In this sense, Godzone 6 is inspired by deckbuilders like Slay the Spire—which push you toward creative solutions by refusing to reliably hand you comfortable and familiar tools. “You build these characters who have an enormous amount of variability through mutations, but you don’t have complete control over that,” Chey says. “Every time through, you might only be offered some mutations and not others. You have to figure out how to use what you’ve got.”

That might mean relying on your organic abilities, like spitting venom or flapping your wings to reach high places. Or it could mean developing your intelligence, in the hope of discovering high-tech weapons during your run. “Growing your intellect is a dangerous path,” Chey warns. “Because if you don’t find any of these relics, you wasted your spend on intellect. But on the other hand, if you don’t start becoming more intelligent early in the game, you might end up in a position where you find some really cool thing and you’re not smart enough to figure out how to use it.”

If you come across a piece of tech you simply don’t understand, you’ll at least know you’re not alone. All the mutants in Blue Manchu’s mysterious setting serve at the pleasure of the gods—which are computer systems beyond the ken of anybody living in this “crazy sci-fi dungeon”.

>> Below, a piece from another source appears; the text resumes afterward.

0.5017], ["O", 0.8752, 0.7388, 0.5455], ["Ga", 0.2764, 0.1258, 0.8206], ["O", 0.7854, 0.9831, 0.9467], ["O", 0.8772, 0.3844, 0.4472], ["O", 0.2038, 0.7261, 0.4739], ["O", 0.1336, 0.861, 0.549], ["Ga", 0.8189, 0.0085, 0.7781], ["N", 0.3412, 0.9607, 0.822], ["O", 0.1204, 0.2218, 0.6348], ["O", 0.3978, 0.7155, 0.7421], ["N", 0.6208, 0.0615, 0.6591], ["O", 0.308, 0.6432, 0.5754], ["O", 0.7081, 0.9562, 0.8308], ["Ga", 0.6117, 0.3601, 0.7002], ["O", 0.5732, 0.7904, 0.8542], ["O", 0.8546, 0.1379, 0.8178], ["N", 0.0164, 0.1071, 0.5659], ["Zr", 0.8211, 0.0124, 0.8867], ["O", 0.1306, 0.9039, 0.7413], ["O", 0.5454, 0.2021, 0.5452], ["O", 0.47, 0.0318, 0.8898], ["Ga", 0.541, 0.6169, 0.7499], ["Ga", 0.3287, 0.0335, 0.6065], ["O", 0.5463, 0.0957, 0.7936], ["O", 0.0811, 0.6066, 0.5601], ["O", 0.4933, 0.296, 0.9513], ["Ga", 0.4232, 0.8059, 0.6806], ["Zr", 0.6648, 0.2199, 0.822], ["O", 0.3212, 0.2633, 0.4814], ["Zr", 0.2714, 0.2785, 0.6688], ["O", 0.1925, 0.3514, 0.5579], ["O", 0.7192, 0.9087, 0.5889], ["Ga", 0.5439, 0.2002, 0.6379], ["Zr", 0.4713, 0.6069, 0.5455], ["O", 0.8556, 0.8205, 0.8783], ["O", 0.3437, 0.2536, 0.7925], ["Zr", 0.7243, 0.8344, 0.5237], ["Ga", 0.0551, 0.2752, 0.5812], ["O", 0.3352, 0.7446, 0.8816], ["Zr", 0.2944, 0.924, 0.8926], ["N", 0.8126, 0.5721, 0.6422]]}, "definitions": "The barrier for holes is the channel's valence edge less the insulator's, and that for electrons is the insulator's conduction edge less the channel's. By our own rule, the glass's valence edge passes over one filled level for every 20 anions, which in oxides usually puts it 0.2 to 0.7 eV under the highest, and with nitrogen can put it further. Its conduction edge passes over up to as many empty levels that are spread over fewer than ten atoms.", "run_times": ["r²SCAN and HSE06 on the channel's crystal in our DFT code (8 atoms): 26 s on 16 vCPUs (Intel Xeon).", "melt, quench and vibrations of the glass with PET-MAD, 6 runs (115 atoms): 1,080 to 1,860 s each on 4 vCPUs (Intel Xeon).", "r²SCAN relaxation of the glass in our DFT code, 6 runs (115 atoms): 143 to 589 s each on 16 vCPUs (AMD EPYC, Intel Xeon).", "levels of the glass in our DFT code, once with HSE06 and twice with dielectric-dependent PBE0, 6 runs (115 atoms): 314 to 599 s each on 16 vCPUs (AMD EPYC, Intel Xeon).", "melt and quench of the insulator on the channel with PET-MAD, 10 runs (230 atoms): 1,176 to 1,352 s each on 16 vCPUs (AMD EPYC, Intel Xeon).", "r²SCAN relaxation of the stack in our DFT code, 10 runs (230 atoms): 109 to 415 s each on 16 vCPUs (AMD EPYC, Intel Xeon)."]}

(Image credit: Blue Manchu)

“Thematically, it’s a game about people living in a world that they don’t understand, but not necessarily even understanding that they don’t understand it,” Chey says. “I think that’s quite apparent in the game.” It’s an idea, he suggests, that might apply to all of us. “This game is not a critique of religion, but it becomes apparent that religion isn’t necessarily going to provide very reliable answers about how this world functions to the people who live in it.”

It’s a game about people living in a world that they don’t understand, but not necessarily even understanding that they don’t understand it.

Jonathan Chey

One experimental feature of Godzone 6, which has been a point of contention on the Blue Manchu team, is the language your opponents speak—a kind of pidgin English invented for the game. “Enemies yelling things out is obviously a big part of Looking Glass games and immersive sims, because they tell you what they’re thinking,” Chey says. “But you can’t necessarily understand that in this game, at least when you start playing.”

Over time, with effort, you might begin to make sense of your enemies’ calls and the graffiti scribbled on the walls, and benefit from that new understanding. Though Chey doesn’t expect that most players will bother. “They’ll just ignore it, and it’s fine, because you don’t really need to know it,” he says. “But it also provides a layer of exploration and discovery that I hope is interesting.”

This dense sci-fi is the culmination of many years of professional development for Chey personally. “When I was working at Irrational Games, Ken took care of all the fiction, so I didn’t have to worry about that,” he says. “But it’s a role I’m being forced to grow into, and I have committed very strongly to thinking about this world and building it. It’s a much more fully developed world than we’ve done in the past two games.”

(Image credit: Blue Manchu)

Although Blue Manchu is still prototyping, the plan is to open up Godzone 6 to the community early, via demos, preview builds and beta testing. “With Wild Bastards I think we just lost contact,” Chey says. “We handed it all off to the publisher and didn’t really talk to the audience anymore. I think that was really bad.”

Mind you, if Chey had a choice, he would sit at his desk developing all day, rather than interacting with game communities. “I wouldn’t log onto Discord and chat to people,” he says. “I actually really hate releasing games, because obviously it’s nice when people like stuff, but there are always people who are disappointed or upset. It’s very hard. I wish I never had to release a game. If I could just sit here and work on them, that would be the ideal world.”

In the end, though, it’s for both Chey’s benefit and ours that Godzone 6 will come out. “I think it’s probably good to get out and understand that ultimately, whatever you’re doing, it’s intended for consumption by other people,” he says. “If it’s just for your own amusement, it’s probably pretty easy to disappear up your own arse.”